Copy exactly the stretch of data below from the line with "S 1.715 2.271 43.732" through the line with "S 4.917 5.824 14.7", including both of those lines.

==== Provided data

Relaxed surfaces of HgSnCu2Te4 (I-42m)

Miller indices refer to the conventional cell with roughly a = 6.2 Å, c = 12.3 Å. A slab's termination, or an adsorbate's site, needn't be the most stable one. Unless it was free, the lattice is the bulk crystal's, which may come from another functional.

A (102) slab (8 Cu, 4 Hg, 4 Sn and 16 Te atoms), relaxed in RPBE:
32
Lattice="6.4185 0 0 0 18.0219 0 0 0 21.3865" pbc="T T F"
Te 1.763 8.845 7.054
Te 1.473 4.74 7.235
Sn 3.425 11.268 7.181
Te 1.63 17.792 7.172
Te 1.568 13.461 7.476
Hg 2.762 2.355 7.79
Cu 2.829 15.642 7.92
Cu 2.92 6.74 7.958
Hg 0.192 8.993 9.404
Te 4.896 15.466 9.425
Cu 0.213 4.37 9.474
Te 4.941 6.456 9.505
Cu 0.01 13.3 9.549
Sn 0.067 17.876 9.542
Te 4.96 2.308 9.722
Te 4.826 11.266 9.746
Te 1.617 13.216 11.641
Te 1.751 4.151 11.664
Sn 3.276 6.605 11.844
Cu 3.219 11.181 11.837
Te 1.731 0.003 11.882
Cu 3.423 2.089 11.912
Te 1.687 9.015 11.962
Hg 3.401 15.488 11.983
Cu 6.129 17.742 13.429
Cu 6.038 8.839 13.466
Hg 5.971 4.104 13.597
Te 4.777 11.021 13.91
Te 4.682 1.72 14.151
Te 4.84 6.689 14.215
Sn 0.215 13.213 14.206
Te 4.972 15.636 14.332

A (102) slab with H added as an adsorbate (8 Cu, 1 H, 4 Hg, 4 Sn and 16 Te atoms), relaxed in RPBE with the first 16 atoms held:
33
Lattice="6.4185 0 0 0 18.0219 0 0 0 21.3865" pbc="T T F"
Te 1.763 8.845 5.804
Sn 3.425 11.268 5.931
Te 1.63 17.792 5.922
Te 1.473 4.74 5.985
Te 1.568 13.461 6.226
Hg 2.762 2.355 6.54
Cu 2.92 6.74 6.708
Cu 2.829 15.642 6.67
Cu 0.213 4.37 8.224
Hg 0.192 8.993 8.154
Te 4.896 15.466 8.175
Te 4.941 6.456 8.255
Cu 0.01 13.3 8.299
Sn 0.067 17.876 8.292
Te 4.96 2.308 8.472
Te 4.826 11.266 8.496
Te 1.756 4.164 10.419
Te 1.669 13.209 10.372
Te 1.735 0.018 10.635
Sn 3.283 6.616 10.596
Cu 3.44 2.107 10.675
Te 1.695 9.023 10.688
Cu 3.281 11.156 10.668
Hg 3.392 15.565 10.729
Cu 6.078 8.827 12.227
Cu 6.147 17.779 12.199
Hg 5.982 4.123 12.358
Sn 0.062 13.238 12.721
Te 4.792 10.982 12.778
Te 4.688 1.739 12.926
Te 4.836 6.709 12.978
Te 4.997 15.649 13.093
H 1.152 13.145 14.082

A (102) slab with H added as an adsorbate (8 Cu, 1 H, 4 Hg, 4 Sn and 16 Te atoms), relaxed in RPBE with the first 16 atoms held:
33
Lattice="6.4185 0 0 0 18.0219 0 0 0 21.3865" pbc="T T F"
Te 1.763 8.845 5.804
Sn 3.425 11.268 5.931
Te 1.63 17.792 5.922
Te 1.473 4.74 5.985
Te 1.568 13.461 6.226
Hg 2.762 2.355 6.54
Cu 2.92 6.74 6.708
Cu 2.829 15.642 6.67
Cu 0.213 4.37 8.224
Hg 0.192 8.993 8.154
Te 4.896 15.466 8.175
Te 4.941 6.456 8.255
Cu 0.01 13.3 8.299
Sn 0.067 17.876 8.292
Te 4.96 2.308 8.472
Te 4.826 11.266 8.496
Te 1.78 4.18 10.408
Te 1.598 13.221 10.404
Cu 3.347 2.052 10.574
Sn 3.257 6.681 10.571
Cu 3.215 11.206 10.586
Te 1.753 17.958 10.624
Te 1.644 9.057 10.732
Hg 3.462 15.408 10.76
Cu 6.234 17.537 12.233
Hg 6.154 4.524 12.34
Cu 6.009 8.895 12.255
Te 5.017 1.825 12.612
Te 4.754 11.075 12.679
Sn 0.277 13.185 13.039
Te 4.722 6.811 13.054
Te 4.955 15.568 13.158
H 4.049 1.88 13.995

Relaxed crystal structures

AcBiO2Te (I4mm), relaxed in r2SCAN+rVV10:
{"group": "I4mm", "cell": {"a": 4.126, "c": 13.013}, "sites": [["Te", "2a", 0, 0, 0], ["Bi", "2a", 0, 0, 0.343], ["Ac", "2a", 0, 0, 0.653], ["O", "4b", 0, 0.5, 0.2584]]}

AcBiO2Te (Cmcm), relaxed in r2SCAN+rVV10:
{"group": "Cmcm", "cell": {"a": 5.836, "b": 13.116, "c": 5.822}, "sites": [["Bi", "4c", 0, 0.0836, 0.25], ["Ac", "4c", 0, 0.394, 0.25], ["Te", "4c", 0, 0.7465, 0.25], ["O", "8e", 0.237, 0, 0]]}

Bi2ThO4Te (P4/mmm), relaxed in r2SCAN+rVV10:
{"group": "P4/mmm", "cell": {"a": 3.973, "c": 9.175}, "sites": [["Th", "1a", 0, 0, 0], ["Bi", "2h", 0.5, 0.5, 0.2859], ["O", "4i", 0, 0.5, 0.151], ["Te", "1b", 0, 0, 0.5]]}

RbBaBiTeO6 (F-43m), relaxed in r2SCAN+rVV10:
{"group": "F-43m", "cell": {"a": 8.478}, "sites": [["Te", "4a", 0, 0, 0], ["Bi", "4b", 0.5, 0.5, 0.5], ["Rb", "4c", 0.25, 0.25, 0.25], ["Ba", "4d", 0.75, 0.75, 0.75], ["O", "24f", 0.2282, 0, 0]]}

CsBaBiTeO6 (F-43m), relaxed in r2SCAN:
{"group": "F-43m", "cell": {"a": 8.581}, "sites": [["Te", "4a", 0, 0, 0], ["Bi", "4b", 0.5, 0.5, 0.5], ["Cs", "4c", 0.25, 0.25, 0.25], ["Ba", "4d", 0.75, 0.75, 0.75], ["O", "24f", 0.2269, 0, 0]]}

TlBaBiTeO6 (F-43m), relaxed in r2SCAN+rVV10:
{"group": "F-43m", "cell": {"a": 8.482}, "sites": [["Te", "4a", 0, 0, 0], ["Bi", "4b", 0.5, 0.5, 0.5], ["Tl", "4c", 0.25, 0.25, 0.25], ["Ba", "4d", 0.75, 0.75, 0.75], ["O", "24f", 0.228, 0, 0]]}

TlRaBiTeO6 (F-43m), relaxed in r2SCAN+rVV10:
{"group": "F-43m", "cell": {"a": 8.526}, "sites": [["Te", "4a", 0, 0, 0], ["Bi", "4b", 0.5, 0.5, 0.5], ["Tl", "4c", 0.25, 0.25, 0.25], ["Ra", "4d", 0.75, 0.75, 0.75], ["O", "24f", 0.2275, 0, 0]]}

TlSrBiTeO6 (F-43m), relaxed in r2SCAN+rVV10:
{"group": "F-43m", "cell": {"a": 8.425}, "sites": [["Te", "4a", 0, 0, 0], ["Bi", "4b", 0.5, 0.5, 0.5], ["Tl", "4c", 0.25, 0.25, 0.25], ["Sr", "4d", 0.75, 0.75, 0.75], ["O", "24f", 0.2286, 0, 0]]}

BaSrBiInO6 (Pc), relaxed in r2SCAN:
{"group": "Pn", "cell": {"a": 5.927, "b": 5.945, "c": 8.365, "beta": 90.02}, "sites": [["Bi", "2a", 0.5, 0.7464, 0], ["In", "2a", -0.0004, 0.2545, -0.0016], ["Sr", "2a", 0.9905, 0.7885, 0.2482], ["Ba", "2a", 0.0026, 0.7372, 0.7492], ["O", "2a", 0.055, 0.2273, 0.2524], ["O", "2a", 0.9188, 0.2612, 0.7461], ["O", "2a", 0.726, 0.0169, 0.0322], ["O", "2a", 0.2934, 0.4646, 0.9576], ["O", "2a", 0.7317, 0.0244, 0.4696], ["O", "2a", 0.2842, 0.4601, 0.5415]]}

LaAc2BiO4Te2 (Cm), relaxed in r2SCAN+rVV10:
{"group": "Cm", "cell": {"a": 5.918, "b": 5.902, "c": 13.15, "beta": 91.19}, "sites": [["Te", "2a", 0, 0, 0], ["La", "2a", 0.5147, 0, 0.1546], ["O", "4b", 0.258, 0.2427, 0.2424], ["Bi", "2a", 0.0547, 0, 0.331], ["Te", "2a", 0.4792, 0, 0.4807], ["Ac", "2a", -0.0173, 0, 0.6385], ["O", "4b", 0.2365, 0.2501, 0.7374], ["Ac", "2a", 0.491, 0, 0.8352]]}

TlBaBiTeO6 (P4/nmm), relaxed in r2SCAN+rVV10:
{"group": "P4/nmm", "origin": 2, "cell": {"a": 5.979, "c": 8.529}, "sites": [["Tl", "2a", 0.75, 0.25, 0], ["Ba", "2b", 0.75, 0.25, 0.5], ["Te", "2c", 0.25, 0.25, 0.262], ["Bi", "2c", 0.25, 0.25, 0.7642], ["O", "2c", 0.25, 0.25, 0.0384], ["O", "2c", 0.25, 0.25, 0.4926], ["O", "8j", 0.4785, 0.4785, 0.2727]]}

========
==== Provided data

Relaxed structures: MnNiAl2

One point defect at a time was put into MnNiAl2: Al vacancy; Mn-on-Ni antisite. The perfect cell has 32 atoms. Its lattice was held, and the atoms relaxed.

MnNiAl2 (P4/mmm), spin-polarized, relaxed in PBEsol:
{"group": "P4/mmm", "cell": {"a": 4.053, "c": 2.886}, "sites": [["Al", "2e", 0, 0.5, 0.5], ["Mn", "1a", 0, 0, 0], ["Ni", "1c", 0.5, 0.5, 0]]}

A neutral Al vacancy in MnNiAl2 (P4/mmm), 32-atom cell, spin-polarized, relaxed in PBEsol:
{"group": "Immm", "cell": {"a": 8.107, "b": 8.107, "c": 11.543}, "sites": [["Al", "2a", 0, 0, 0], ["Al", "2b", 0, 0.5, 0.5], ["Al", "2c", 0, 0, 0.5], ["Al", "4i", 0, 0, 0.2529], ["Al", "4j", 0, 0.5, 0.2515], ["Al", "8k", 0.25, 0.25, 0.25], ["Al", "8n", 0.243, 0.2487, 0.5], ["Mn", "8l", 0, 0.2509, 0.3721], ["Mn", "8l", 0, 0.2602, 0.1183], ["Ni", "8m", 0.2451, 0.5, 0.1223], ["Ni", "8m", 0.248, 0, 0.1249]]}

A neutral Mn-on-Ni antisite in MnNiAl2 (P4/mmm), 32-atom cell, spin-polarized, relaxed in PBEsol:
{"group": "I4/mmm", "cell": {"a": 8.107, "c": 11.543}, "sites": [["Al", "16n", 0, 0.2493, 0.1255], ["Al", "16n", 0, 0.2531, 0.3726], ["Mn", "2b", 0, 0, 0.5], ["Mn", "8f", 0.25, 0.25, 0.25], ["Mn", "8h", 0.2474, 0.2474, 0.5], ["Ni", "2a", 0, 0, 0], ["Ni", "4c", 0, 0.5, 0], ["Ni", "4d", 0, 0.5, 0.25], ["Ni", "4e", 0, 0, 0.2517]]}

========
==== Provided data

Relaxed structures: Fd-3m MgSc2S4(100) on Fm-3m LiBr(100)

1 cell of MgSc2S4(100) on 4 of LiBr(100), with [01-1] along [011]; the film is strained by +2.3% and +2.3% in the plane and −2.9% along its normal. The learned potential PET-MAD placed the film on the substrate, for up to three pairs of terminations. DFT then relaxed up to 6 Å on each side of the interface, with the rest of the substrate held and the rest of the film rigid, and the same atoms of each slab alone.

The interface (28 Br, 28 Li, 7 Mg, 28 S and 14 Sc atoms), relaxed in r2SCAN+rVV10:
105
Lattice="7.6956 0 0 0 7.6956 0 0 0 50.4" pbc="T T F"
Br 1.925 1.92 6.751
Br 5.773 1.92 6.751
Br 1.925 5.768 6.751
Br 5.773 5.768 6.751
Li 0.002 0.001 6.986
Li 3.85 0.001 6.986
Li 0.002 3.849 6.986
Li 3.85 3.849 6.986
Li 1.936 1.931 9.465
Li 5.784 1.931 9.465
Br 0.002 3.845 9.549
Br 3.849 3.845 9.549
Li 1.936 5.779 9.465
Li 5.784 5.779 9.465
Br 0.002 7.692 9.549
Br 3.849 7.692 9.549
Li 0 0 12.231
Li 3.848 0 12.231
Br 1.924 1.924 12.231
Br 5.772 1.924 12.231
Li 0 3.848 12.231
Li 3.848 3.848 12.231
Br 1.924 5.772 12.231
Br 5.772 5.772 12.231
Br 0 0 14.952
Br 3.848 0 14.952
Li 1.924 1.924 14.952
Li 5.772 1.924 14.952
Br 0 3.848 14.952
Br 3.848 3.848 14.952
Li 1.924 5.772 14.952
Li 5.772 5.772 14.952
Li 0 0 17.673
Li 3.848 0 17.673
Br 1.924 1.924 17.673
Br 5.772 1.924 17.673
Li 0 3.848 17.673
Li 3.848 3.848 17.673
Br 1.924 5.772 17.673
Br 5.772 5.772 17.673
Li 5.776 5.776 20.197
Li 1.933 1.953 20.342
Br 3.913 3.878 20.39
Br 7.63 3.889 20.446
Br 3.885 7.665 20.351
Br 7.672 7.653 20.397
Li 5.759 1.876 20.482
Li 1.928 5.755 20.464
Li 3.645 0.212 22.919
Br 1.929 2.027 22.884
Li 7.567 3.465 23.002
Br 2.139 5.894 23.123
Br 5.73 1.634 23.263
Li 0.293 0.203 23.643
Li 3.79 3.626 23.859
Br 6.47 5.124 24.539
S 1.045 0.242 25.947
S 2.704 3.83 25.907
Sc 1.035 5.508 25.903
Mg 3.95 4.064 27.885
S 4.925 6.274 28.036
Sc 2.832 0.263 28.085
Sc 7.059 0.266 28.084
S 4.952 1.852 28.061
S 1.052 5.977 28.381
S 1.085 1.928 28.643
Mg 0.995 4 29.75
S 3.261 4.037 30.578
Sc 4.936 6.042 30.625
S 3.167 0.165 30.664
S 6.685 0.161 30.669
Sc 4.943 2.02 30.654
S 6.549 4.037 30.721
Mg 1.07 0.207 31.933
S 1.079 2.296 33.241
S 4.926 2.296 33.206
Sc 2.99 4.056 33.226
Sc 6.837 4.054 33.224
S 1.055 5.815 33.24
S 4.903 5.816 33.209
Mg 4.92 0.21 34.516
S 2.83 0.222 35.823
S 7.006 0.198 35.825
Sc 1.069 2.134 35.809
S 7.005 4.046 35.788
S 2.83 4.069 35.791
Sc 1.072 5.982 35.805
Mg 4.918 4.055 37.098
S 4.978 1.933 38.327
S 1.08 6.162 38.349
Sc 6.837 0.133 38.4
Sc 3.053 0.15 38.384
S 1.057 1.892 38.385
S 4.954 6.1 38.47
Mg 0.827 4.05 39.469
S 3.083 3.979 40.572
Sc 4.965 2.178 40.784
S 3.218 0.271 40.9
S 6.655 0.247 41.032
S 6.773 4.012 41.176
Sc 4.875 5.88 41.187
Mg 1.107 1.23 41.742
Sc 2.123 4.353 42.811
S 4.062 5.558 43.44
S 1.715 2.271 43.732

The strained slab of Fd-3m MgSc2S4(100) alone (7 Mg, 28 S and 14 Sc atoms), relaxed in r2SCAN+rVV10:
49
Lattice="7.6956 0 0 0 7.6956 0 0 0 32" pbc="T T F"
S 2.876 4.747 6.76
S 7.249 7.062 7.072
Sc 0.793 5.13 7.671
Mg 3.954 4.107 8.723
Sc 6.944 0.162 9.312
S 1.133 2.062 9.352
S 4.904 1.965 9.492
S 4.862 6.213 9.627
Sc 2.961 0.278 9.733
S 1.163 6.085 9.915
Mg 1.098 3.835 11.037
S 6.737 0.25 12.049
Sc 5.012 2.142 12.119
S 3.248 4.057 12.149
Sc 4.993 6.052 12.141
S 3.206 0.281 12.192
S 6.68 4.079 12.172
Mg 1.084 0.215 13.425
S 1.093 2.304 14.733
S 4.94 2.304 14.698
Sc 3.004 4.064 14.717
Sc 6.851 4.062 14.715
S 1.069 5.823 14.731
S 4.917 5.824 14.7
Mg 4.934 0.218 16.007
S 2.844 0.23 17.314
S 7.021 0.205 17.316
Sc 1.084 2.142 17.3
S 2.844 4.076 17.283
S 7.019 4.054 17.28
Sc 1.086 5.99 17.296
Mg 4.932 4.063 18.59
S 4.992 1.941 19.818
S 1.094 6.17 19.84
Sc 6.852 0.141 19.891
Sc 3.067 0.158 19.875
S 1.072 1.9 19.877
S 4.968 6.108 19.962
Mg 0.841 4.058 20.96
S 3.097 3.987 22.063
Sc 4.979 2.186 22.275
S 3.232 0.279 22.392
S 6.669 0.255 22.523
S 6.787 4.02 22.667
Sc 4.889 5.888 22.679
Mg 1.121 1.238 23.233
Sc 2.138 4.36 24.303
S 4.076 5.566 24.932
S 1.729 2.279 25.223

========

→ Solution to the exercise:
S 1.715 2.271 43.732

The strained slab of Fd-3m MgSc2S4(100) alone (7 Mg, 28 S and 14 Sc atoms), relaxed in r2SCAN+rVV10:
49
Lattice="7.6956 0 0 0 7.6956 0 0 0 32" pbc="T T F"
S 2.876 4.747 6.76
S 7.249 7.062 7.072
Sc 0.793 5.13 7.671
Mg 3.954 4.107 8.723
Sc 6.944 0.162 9.312
S 1.133 2.062 9.352
S 4.904 1.965 9.492
S 4.862 6.213 9.627
Sc 2.961 0.278 9.733
S 1.163 6.085 9.915
Mg 1.098 3.835 11.037
S 6.737 0.25 12.049
Sc 5.012 2.142 12.119
S 3.248 4.057 12.149
Sc 4.993 6.052 12.141
S 3.206 0.281 12.192
S 6.68 4.079 12.172
Mg 1.084 0.215 13.425
S 1.093 2.304 14.733
S 4.94 2.304 14.698
Sc 3.004 4.064 14.717
Sc 6.851 4.062 14.715
S 1.069 5.823 14.731
S 4.917 5.824 14.7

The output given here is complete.